Guyana and Jamaica have reached a deal that grants the island a waiver of the Common External Tariff (CET) on 9,000 tonnes of rice en route from the US and provides a guaranteed market for 60,000 tonnes of this country’s rice per annum.

The deal came following a meeting between President Bharrat Jadgeo and Jamaica’s Prime Minister Bruce Golding earlier this week. Agriculture Minister, Robert Persaud, confirmed the reports of the deal which were carried in yesterday’s editions of the Jamaica Gleaner and Jamaica Observer. He emphasized that the 60, 000 tonnes to be imported by Jamaica each year from Guyana is the highest in this country’s history to be imported by Kingston per year.

Minister Persaud told Stabroek News that a compromise had been reached during the meeting with the two leaders, who met after the issue was raised during the 26th Council for Trade and Economic Development (COTED) meeting in Antigua and Barbuda last weekend.
 
The Agriculture Minister said that Jamaica had initially requested a waiver on 24,000 tonnes of rice. He noted that Guyana can only supply 60,000 tonnes of rice per year to the island. The minister added that a draft agreement was signed while the final document is being completed.

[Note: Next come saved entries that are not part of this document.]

First-principles data

r2SCAN+rVV10 run on amorphous SiBCN containing 8 atomic percent hydrogen (modeled as Si28B24N54C8H10), reaction Si-C + H2 → Si-H + H-C of one molecule with one Si-C bond, at one 1.96 Å bond picked as typical, with the attacked Si bonded to 3 N and 1 C, and the leaving C to 1 B and 3 Si at angles of 80°, 108° and 134° to the bond, at the transition state (remark: the glass is a bond-switching model; other bonds change too) finished: imaginary wavenumber with the rest of the glass held still = 378 cm-1, distance from the attacked Si to the leaving C = 2.33 Å, distance from the attacked Si to the molecule's attacking H = 1.71 Å, distance from the molecule's attacking H to the transferred H = 0.85 Å, distance from the leaving C to the transferred H = 1.55 Å
DD-PBE0 on HSE06 geometries run on m-zirconia, native Zr interstitial, charge -1, spin 1/2, about C1 symmetry, nucleus: Zr with 7 O at 2.14 to 2.31 Å and 1 Zr at 2.67 Å, with the most spin (remark: hardly checked against measurements for such a metal; much of the isotropic part may be the PAW potential's error; the isotropic part is numerically unsure by about 3 MHz; the orbital term is left out, and may be large; the isotropic part lacks core polarization) finished: isotropic ⁹¹Zr hyperfine coupling a = -2.03 MHz
HSE06 run on alpha-quartz silica, C-on-O substitution, net spin 1 μB at charge +1 and 2 μB at charge 0, in a metastable form at charge 0 (remark: one charge is never the lowest (negative U)) finished: mass-weighted displacement ΔQ between the charge states (+1/0) = 10.72 amu^½ Å, largest displacement of an atom between the charge states (+1/0) = 0.83 Å
rev-vdW-DF2 run on inward diffusive transport of boron at the stepped (321)-oriented Mo surface, 1.8 B atoms/nm², from its most stable site up to 2.15 Å deep to that 2.15 to 4.3 Å deep (remark: not checked against measurements) finished: overall barrier (without zero-point energy) = 1.93 eV, zero-point correction to the barrier = -0.03 eV, rate prefactor (300 °C) = 8.9e+12 s⁻¹
ωB97X-D3(BJ) run on gaseous Ta(NMe2)4⁺, singlet, cation of: tetrakis(dimethylamido)tantalum finished: zero-point energy = 9.000 eV
r2SCAN ΔSCF on r2SCAN+rVV10 geometries run on pristine AlN (10-10) facet, surface Al atom (bonded to 3 N, and to N of the adsorbate; level with the adsorbate-free surface's top heavy atom; one of 3 alike) beside the adsorbed product of the step Hf(NMe2)4 → Hf(NMe2)3* + NMe2*, coverage 1.08 per nm² (remark: its lab check passed, but had no case like this; its calibration, in a metal, may not carry over; the product may have lower forms) finished: core-level Al 2p3/2 binding energy (from the vacuum level of the adsorbate-free surface, calibrated to one measured line) = 77.95 eV
r2SCAN+rVV10//rev-vdW-DF2 run on reaction Ir(C2H4)2Cp(g) + 49/4 O2(g) → Ir(s) + 9 CO2(g) + 13/2 H2O(g) (remark: this method missed its lab check, putting depositions too far uphill) finished: electronic reaction energy = -51.88 eV, reaction free energy with each gas at 1 bar (200 °C) = -52.74 eV, reaction free energy with each gas at 1 bar (300 °C) = -53.00 eV, reaction free energy with each gas at 1 bar (400 °C) = -53.26 eV
r2SCAN+rVV10 on r2SCAN geometries run on Cu interstitial in a-TiO2, mean over cells' lowest sites (remark: not checked against measurements; a learned potential made the glass) finished: transition level above valence band (+2/+1) = 1.86 eV
ωB97M-V//ωB97X-D3(BJ) run on gas-phase dissociation Ru(chd)(CO)⁻ → Ru(CO)⁻ + chd, chd: 1,3-cyclohexadiene (remark: not checked against measurements) finished: dissociation energy at 0 K = 2.27 eV
PBEsol run on polar orthorhombic (Pca21) Hf0.5Zr0.5O2 with Al on 6.25% of the cation sites and compensating vacancies on 1.56% of the O sites, (111) film at -1% biaxial strain, one quasi-random Hf15Zr15Al2O63 cell, uniform polarization reversal through the tetragonal structure (remark: the same calculation in r2SCAN+rVV10 missed its lab check; the tetragonal structure is distorted; real films switch at far lower fields) finished: intrinsic coercive field from the path's steepest slope (forward) = 11.8 MV/cm, intrinsic coercive field from the path's steepest slope (backward) = 4.6 MV/cm
HSE06 on r2SCAN+rVV10 geometries run on a free-standing (100) film of 6 cation layers cut from monoclinic (P21/c) HfO2, with 1 × (O replaced by 2 Cl) on each face per 27 Å² cell (remark: this method missed its lab check; the k-mesh can miss a band edge) finished: ionisation energy (from the bulk band edge, mean of both faces) = 9.36 eV
r2SCAN + T-matrix and Boltzmann transport run on zinc-blende InP (F-43m), Na on In's site, charge -2, no free-carrier scattering, 1e20 defects/cm³ (remark: this method missed its lab check on dopants that give free carriers; the defect's scattering is probably a little low) finished: lattice thermal conductivity at 200 K = 26.0 W/(m K), lattice thermal conductivity at 400 K = 15.5 W/(m K), lattice thermal conductivity at 600 K = 11.2 W/(m K)
PBE0-D3(BJ)//ωB97X-D3(BJ) run on gas-phase dissociative ionization e⁻ + InMe(iPr) → InMe⁺ + iPr + 2 e⁻ (remark: not checked against measurements) finished: thermochemical threshold energy at 0 K = 7.98 eV
LDA run on In-doped wurtzite AlN with In on 8.33% of cation sites, (0001) film at -2% biaxial strain, one quasi-random Al44In4N48 cell, single domain (remark: the same calculation in r2SCAN+rVV10 missed its lab check) finished: piezoelectric constant d33,f of a clamped film (along its normal) = 2.89 pm/V
transition-state theory on optB88-vdW//r2SCAN+rVV10 (no better than guessing on published processes) run on bare W(110) surface versus an amorphous Si3N4 surface with 4.3 NH2 per nm² and 4.3 NH per nm², initial uptake of (diisopropylamino)silane after the inhibitor (dimethylamino)trimethylsilane (100 Pa; a layer with a one-molecule gap in each cell wherever it stays), precursor at 10 Pa (remark: r2SCAN+rVV10 missed its lab check on sticking probabilities; first steps on ideal surfaces, not a film's selectivity; one patch of a glass that a learned potential made; the slab has a lower form; this approach missed its lab check on selectivity; uptake on Si3N4 may be too low; uptake on W(110) may be too high) finished: log10 of the uptake rate on W(110) over that on Si3N4 (150 °C) = 11.4, log10 of the uptake rate on W(110) over that on Si3N4 (250 °C) = 10.4, log10 of the uptake rate on W(110) over that on Si3N4 (350 °C) = 9.8
harmonic transition-state theory on RPBE//rev-vdW-DF2 run on elementary step Al(CH3)2BrCl* + TiBr3* → Ti(CH3)Br3* + Al(CH3)BrCl* on the Al-terminated (110) surface of γ-TiAl (remark: only an estimate, as no saddle converged; further bonds break past the saddle) finished: log10 of the backward rate constant in s⁻¹ (300 °C, per site at unit coverages) = 1.1
r2SCAN run on O vacancy in the vicinity of the a-In2O3/a-HfO2 interface, 0.3 Å into the amorphous In2O3 from interface 2, total charge 0, reaction: the O vacancy + H2 → 2 H on its cations (remark: one path at one site in one model; an end point may not be fully relaxed; not checked against measurements) finished: energy of the transition state relative to the neutral site alone and H2 in the gas = 0.98 eV, energy of the final state relative to the neutral site alone and H2 in the gas = 0.20 eV
detailed balance with unit sticking on optB88-vdW//rev-vdW-DF2 run on Al(CH3CH(CH2)CH3)Cl2 adsorbed on Al/Ni-terminated NiAl(110) (remark: the same calculation in rev-vdW-DF2 missed its lab check on binding energies) finished: log10 of the desorption rate constant in s⁻¹ (200 °C) = -1.3, log10 of the desorption rate constant in s⁻¹ (300 °C) = 2.1, log10 of the desorption rate constant in s⁻¹ (400 °C) = 4.4
RPBE run on the Σ19 (331)[1-10] symmetric tilt grain boundary in CsCl-type IrAl (remark: not checked against measurements) finished: grain boundary energy = 1.403 J/m²
PBE0-D3(BJ)/SMD//B3LYP-D4 run on silicon–oxygen bond rupture by HF2⁻ together with NH4⁺ in water for the Si(OSiH3)2(CH3)–OSiH3 cluster representing a low-k organosilicate, 3 further explicit waters, etchant at 1 mol/L, its parts already together, associative path (remark: this method missed its lab check) finished: Gibbs energy barrier at 25 °C (largest rise from the reactants or any minimum reached first) = 71.5 kJ/mol, log10 of the Eyring rate per bond in s⁻¹ (25 °C, 1 mol/L of preassociated etchant) = 0.3
r2SCAN run on PdTeI (#131) (remark: without dispersion, so weakly bound layers or chains may lie too far apart) finished: lattice constant a = 7.988 Å, lattice constant c = 5.711 Å
optB88-vdW//rev-vdW-DF2 run on elementary step N2H4* → NH2NH* + H* on Cl-covered Rh(111) with 6.0 preadsorbed Cl atoms per nm², 1.01 nm² cell (remark: the same calculation in rev-vdW-DF2 missed its lab check on clean surfaces' barriers; any barrier to entering the layer is left out) finished: energy of the transition state relative to the gas-phase reactant = -0.55 eV
rev-vdW-DF2//r2SCAN+rVV10 run on TiN(100) (clean surface), reaction Ru(EtCp)(dmpd) → Ru(EtCp)* + dmpd* (Ru(EtCp)(dmpd) = (2,4-dimethylpentadienyl)(ethylcyclopentadienyl)ruthenium) at a full inhibitor layer of acetic acid (bound by AcOH → C2H3O2* + ½ H2; 5.6 per nm²), less one molecule per cell,, 1.78 nm² cell (remark: not checked against measurements; a product has no bond to the surface, and might desorb) finished: reaction energy (from the separated reactants to the adsorbed products) = 0.71 eV
transition-state theory with Eckart tunneling on ωB97M-V//ωB97X-D3(BJ) run on gas-phase reaction HfCp2Cl2 + Si(NH2)4 → Hf(NHSi(NH2)3)CpCl2 + CpH, second reactant: a molecular model of an amino group; surface modeled: silicon nitride (remark: not checked against measurements; another of the model's groups binds in the highest saddle, which may lie too low) finished: log10 of the reaction probability per collision (100 °C, high-pressure limit) = -16.7, log10 of the reaction probability per collision (200 °C, high-pressure limit) = -14.8, log10 of the reaction probability per collision (300 °C, high-pressure limit) = -13.4, log10 of the reaction probability per collision (400 °C, high-pressure limit) = -12.5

The two newspapers had reported that the country’s Ministry of Industry and Commerce, Karl Samuda had made the announcement about the deal in Jamaica’s Parliament on Tuesday. According to the reports, Guyana has agreed not to oppose Jamaica’s application for the suspension of the CET on 9,000 tonnes of rice already on its way to the island from the United States.

The issue of Guyana’s ability to supply Jamaica with the commodity and the island’s need for a stock of rice had been discussed at the recently concluded COTED meeting. Jamaica had requested a suspension of the CET to import rice from extra-regional sources, but Guyana had indicated that it could supply Jamaica’s demand for the commodity.

Fellow Caribbean Community (CARICOM) member, Suriname had said at the weekend meeting that it would have supported Jamaica’s push for a waiver of the 25% CET that would clear the way for the island to buy rice outside the region, but only if the Golding/Jagdeo meeting failed to reach compromise.

According to the Gleaner, speaking in parliament on Tuesday, Samuda said an agreement had been reached between the two country leaders, but that Jagdeo had conditions. “Following those discussions, I had a discussion later with President Jagdeo who advised us that he would not oppose our application for a suspension of 9,000 tonnes, which are on the way and due to arrive on May 20,” the paper quoted Samuda as saying.  “We would, in turn, give an assurance that … out of the 100,000 tonnes required by the country, we would give a guarantee to purchase from Guyana 60,000 tonnes per annum and on that basis, he (President Jadgeo) would not object,” Samuda further said adding that “he (Jagdeo) further indicated that he gave his undertaking that within two weeks, Jamaica would be supplied with 14,000 tonnes of rice from Guyana, in addition to the nearly 3,000 tonnes that are now on its way to Jamaica.”  The Observer report said that the Jamaican Government had warned that it would have overridden Guyanese resistance to the request for the suspension of the CET on rice imports from the US, in order to guarantee supplies. The paper reported that Samuda had said that Jamaican importers have lost faith in the ability of Guyana’s distributors to meet that country’s rice needs. Guyana has maintained that it had the ability to supply its rice commitments to Jamaica.